There are videos all over the internet that show blacksmiths in third-world countries doing great work with very primitive setups. Why do you need a fire pot when thousands of smiths make great blades using a side-blast forge that's nothing more than a pile of burning charcoal next to the air pipe? Any flea market in the US will have the tools and materials needed equip a smithy that make those guys seriously jealous - and for less than a c-note.

 

As I get older, I'm thinking more and more about revamping my shop so that I can do everything from a sitting position. All of those third-world smiths are sitting or squatting so it's got to work, and I've got a very comfortable shop chair....

==============================

▶ TASK TO COMPLETE: Go through the text on blacksmith setups and list each different hyphenated word it contains, giving repeated ones only once.

==============================

- VPt2/Ge(111) contact: ML-r2SCAN with HSE06 band edges (remark: this method failed a lab check) Schottky barrier height for electrons 0.72 eV
- cadmium orthogermanate (R-3), germanium self-interstitial: ML-HSE06 hybrid DFT (remark: further charges may be stable) charge-state transition level (+1/0) referenced to the VBM 3.07 eV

# Learned estimates of DFT results for real and hypothetical materials (not calculations)

Crystal & Functional & Remark & ε(0) \\
\hline
amorphous Fe oxynitride with 38% N & ML-r2SCAN & a learned potential made the glass & 17.0 \\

{"formula": "hexagonal C(0001)/ZrGeO4(001)", "xc": "ML-r²SCAN+rVV10 with HSE06 band edges", "remark": "this method failed a lab check", "electron barrier [eV]": 1.4}
{"formula": "glassy Si0.52Al0.34Y0.14OxNy (N/(N+O) = 0.25)", "xc": "an ML model of a learned potential", "density [g/cm³]": 3.1}
{"formula": "Y4SiC2", "sg": "No. 63", "xc": "ML-r²SCAN", "formation energy [eV per atom]": -0.5}
{"formula": "NiAl(110)–C-terminated Ti3AlC(001) interface", "xc": "ML-r²SCAN+rVV10", "remark": "this method failed a lab check", "work of separation [J/m²]": 3.0}
{"formula": "glassy S38Si51Te11", "xc": "ML-r²SCAN+rVV10", "remark": "a learned potential made the glass", "formation energy [eV/atom]": -0.3}
{"formula": "CaGdCuS3", "sg": "Cmcm", "xc": "ML-r²SCAN+rVV10", "remark": "without LO-TO splitting", "highest zone-center phonon frequency [cm⁻¹]": 303}
{"formula": "WMo2MnC2", "sg": "Pc", "xc": "ML-r²SCAN", "shear modulus [GPa]": 141}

==============================

▶ RESPONSE TO THIS TASK:
- third-world
- side-blast
- c-note